• **Exercise instructions**
Name every type of microclimate that the home sauna text says can be achieved in the same bathroom sauna cabin.

• **Document text**
<<<<

Home sauna allows you to have a SPA treatment at any time without leaving your house.

Home sauna preparation and warm up is quick and energy costs are minimal.

The construction of a sauna in the bathroom will be cheaper than in any other place.

Sauna in the bathroom is a cabin in which the necessary microclimate is created. In the same cabin, three types of microclimate can be achieved:

  • Dry or Finnish sauna, the air in which is heated to 90-110°C (195-230 F). Relative air humidity at this temperature is approximately 10%. For comparison, in a typical room, this indicator is usually in the range of 40-60%. High temperature and dry air leads to intensive sweating.

  • Wet sauna - air is heated only to 70-90°C (160-195 F). But the relative humidity of the air is higher - 25-40%. To increase the humidity, water the hot stones laid in the compartment of the stove-heater.

  • Steam sauna - the temperature is even lower - 40-65°C (105-150 F). The air in the steam sauna is saturated with water vapor by a special steam generator. Steam sauna can be used for inhalation by adding herbal infusions. The microclimate in the steam sauna is comfortable for everyone, including children.

When choosing the microclimate parameters in the sauna, experts advise adhering to the "110 rule". According to this rule, the sum of the temperature and relative humidity should not exceed 110. For example, at a sauna temperature of 65°C (150 F), humidity should not exceed 45%.

>>>>

• **Entries shown**
<<<<

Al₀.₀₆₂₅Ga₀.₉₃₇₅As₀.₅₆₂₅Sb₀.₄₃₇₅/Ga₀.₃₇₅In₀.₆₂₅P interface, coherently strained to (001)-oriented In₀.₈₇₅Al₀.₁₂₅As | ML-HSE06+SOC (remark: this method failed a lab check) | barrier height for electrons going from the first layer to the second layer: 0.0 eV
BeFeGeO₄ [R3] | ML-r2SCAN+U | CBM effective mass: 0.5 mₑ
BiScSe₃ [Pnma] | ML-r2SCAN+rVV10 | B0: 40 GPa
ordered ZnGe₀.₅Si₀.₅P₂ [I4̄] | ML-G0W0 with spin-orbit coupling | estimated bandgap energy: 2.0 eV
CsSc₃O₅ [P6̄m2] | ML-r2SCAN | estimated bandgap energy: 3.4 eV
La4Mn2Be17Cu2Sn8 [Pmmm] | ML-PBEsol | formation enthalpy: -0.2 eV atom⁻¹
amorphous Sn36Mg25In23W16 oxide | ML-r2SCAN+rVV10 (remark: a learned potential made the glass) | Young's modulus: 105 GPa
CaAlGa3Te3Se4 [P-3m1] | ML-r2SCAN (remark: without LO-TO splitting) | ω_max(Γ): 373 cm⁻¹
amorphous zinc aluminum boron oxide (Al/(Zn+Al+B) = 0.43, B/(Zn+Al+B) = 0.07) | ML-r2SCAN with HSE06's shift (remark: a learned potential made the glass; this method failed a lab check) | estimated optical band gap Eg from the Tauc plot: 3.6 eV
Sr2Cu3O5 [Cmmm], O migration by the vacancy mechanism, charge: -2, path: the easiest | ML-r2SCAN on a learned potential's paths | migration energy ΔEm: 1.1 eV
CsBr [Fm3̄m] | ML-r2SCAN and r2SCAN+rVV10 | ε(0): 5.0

>>>>

• **Result below**
Dry or Finnish sauna, wet sauna, steam sauna